Tuesday, February 19, 2008

Woolf and the Velvet Underground

I usually do not like feminists or any strain of feminism, for similar reasons why I do not support campus movements for a multi-cultural center: both movements seem inherently to defeat their purposes of promoting equality and diversity. Feminism seeks to end male privilege by... advocating female privilege. A multi-cultural center seeks to promote diversity by... confining international students in their own special interest building. However, I didn't mind Ms. Woolf.
She was sensible in her arguments, often balancing her "Women have served... as looking glasses... reflecting the figure of man a twice its natural size (2110)" statements with those like "All who have brought about a state of sex-consciousness are to blame (2146)." She does not let her observations on women lead to an overarching, patriotic call to arms for the empowerment of women worldwide. And for this I am thankful.
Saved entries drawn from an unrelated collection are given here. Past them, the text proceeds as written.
A fitted model's guesses for real and hypothetical materials (not first-principles results):

[ML-r2SCAN and r2SCAN+rVV10] sodium arsenide (Na3As) (P6_3/mmc): electronic dielectric constant = 6.98
[ML-r²SCAN] DyMoB4 (Pbam): G-modulus = 202 GPa
[ML-r²SCAN] Ti2MnPd9(1 1 2) surface (P4/mmm): surface energy γ = 1.77 J/m²
[ML-r²SCAN] Fe2ScIrO6 (P-3m1): static dielectric constant ε0 = 23.8
[ML-r2SCAN+U and HSE06] CaGd2O4 (I4_132): static dielectric constant ε0 = 16.4
[ML-r²SCAN] ScAl3As4 (P-43m): average linear thermal expansion coefficient at 300 K = 3.9 10⁻⁶/K
[ML-r²SCAN] Cs2TeO2Cl4 (C2/m): predicted band gap = 2.64 eV
[ML-HSE06] La2AlIrO6(1 0 -1) surface (P2_1/c), from the bulk band edges: VBM depth below vacuum = 5.04 eV
[ML-r²SCAN] CdWO3F2 (P21/m): predicted band gap = 4.22 eV
[ML-r²SCAN] Sc3Ir2Au (P4/mmm): bulk modulus B = 151 GPa
[ML-r²SCAN] Na2BaTaO6(1 0 0) surface (Pc): surface energy γ = 0.54 J/m²
[ML-r²SCAN] Cr8Ga4IrW3 (P4_2/mmc): predicted band gap = 0.00 eV
[ML-r2SCAN+U] Na2Sr2Mn8GeO17 (P2_12_12_1): bulk modulus B = 115 GPa
[ML-r²SCAN] La3NiIr2P3 (I41md): electrical resistivity at 300 K = 89 micro-ohm cm
[ML-r2SCAN+rVV10 with HSE06 band edges] Cu2SiTe3 (Cc), F on Te's site, in the growth that favours it most (remark: further charges may be stable): defect formation energy E^f for a mid-gap Fermi level = 2.00 eV
[ML-HSE06+SOC] In0.1875Al0.125Ga0.6875As/Si0.03125Ge0.96875 on In0.5Al0.5As(110) (remark: this method failed a lab check): CBO (Si0.03125Ge0.96875 − In0.1875Al0.125Ga0.6875As) = -0.14 eV
[ML-r²SCAN] interface between FeGe and N-terminated diamond(110): γ_int = 5.07 J/m²
[an ML model of a dielectric-dependent hybrid+SOC] KTaO3/CaTiO3, coherently strained to (001)-oriented KTa0.25Nb0.75O3 (remark: this method failed a lab check): VBO (KTaO3 − CaTiO3) = -0.23 eV
[ML-r²SCAN] Ho2MgTiO6 (P2_1/c): G-modulus = 99 GPa
[ML-r²SCAN] Li12YCrC3O9(1 3 1) surface (Cmc2_1): surface energy γ = 0.70 J/m²
[ML-r2SCAN with HSE06 band edges] zinc orthostannate (Zn2SnO4) (Cmmm), Cl dopant on an O site, in the growth that favours it most (remark: further charges may be stable): defect formation energy E^f for a mid-gap Fermi level = 0.27 eV
[ML-r²SCAN] WZr3Cr4 (Pmmm): formation energy per atom = 0.17 eV atom⁻¹
[ML-r2SCAN with HSE06 band edges] PbS3 (P-42_1m), interstitial H atom, in the growth that favours it most (remark: further charges may be stable): defect formation energy E^f for a mid-gap Fermi level = 0.92 eV
[ML-r²SCAN] Na2SrMg(VO4)2 (C2/c): G-modulus = 43.2 GPa
[ML-r²SCAN] interface between Ba and GaAs(100): γ_int = -2.39 J/m²
[ML-r²SCAN] Pr2Ge3S3O6 (Pmn2_1), at 300 K: lattice thermal conductivity κl in the absence of isotopic disorder = 1.25 W m⁻¹ K⁻¹
[ML-r2SCAN with hybrid band edges] a-Zn0.5Si0.5O0.91P0.39/4H-SiC (remark: a learned potential made the glass; this method failed a lab check): conduction band offset (Zn0.5Si0.5O0.91P0.39 relative to 4H-SiC) = 1.07 eV
[ML-r2SCAN+rVV10] ordered Mg0.75Zn0.25Br2 (R-3m): formation energy per atom = -1.54 eV atom⁻¹
[ML-r²SCAN] In2HfO5 (P-1), at 300 K: lattice thermal conductivity κl in the absence of isotopic disorder = 4.3 W m⁻¹ K⁻¹
[ML-r²SCAN] In2Nb3S6(10-11) surface (R32): surface energy γ = 0.58 J/m²
[ML-HSE06] (H3O)UNbO6 (P2_1/c): predicted band gap = 4.06 eV
[ML-r2SCAN with hybrid band edges] a-BO1.29N0.14/WSe2 monolayer (remark: a learned potential made the glass; this method failed a lab check): conduction band offset (B1O1.29N0.14 relative to WSe2) = 2.66 eV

But it isn't her sensibility that makes me like Virginia - rather, it is this that keeps me from disliking Virginia. She befriends me when she sentimentalizes "reality," the reality that "overwhelms one walking home beneath the stars and makes the silent world more real than the world of speech (2149)." Hers is a sensitive reality, that which quietly transcends the clamoring parlor talk of certain Granvilles and Percys. And to her, experiencing and concentrating this reality in the written word is the most notable job of the author: "to find it and collect it and communicate it to the rest of us (2149)."
This is, I think, a power of the arts which is absent in most other studies - the power to overwhelm you in that lucid feeling of transcendence which arises after you read good literature, listen to a good song, watch a good movie: the power to, if only for a moment, redefine your reality. It's in Salinger's Catcher in the Rye; Fitzgerald's letters to his wife, Zelda; Camus' The Stranger; Eliot's The Cocktail Party; the movie American Beauty; the song Heroin by the Velvet Underground; paintings by Edward Hopper - at least for me.
For Ms. Woolf, no doubt, it was in a room of one's own, reading Shakespeare.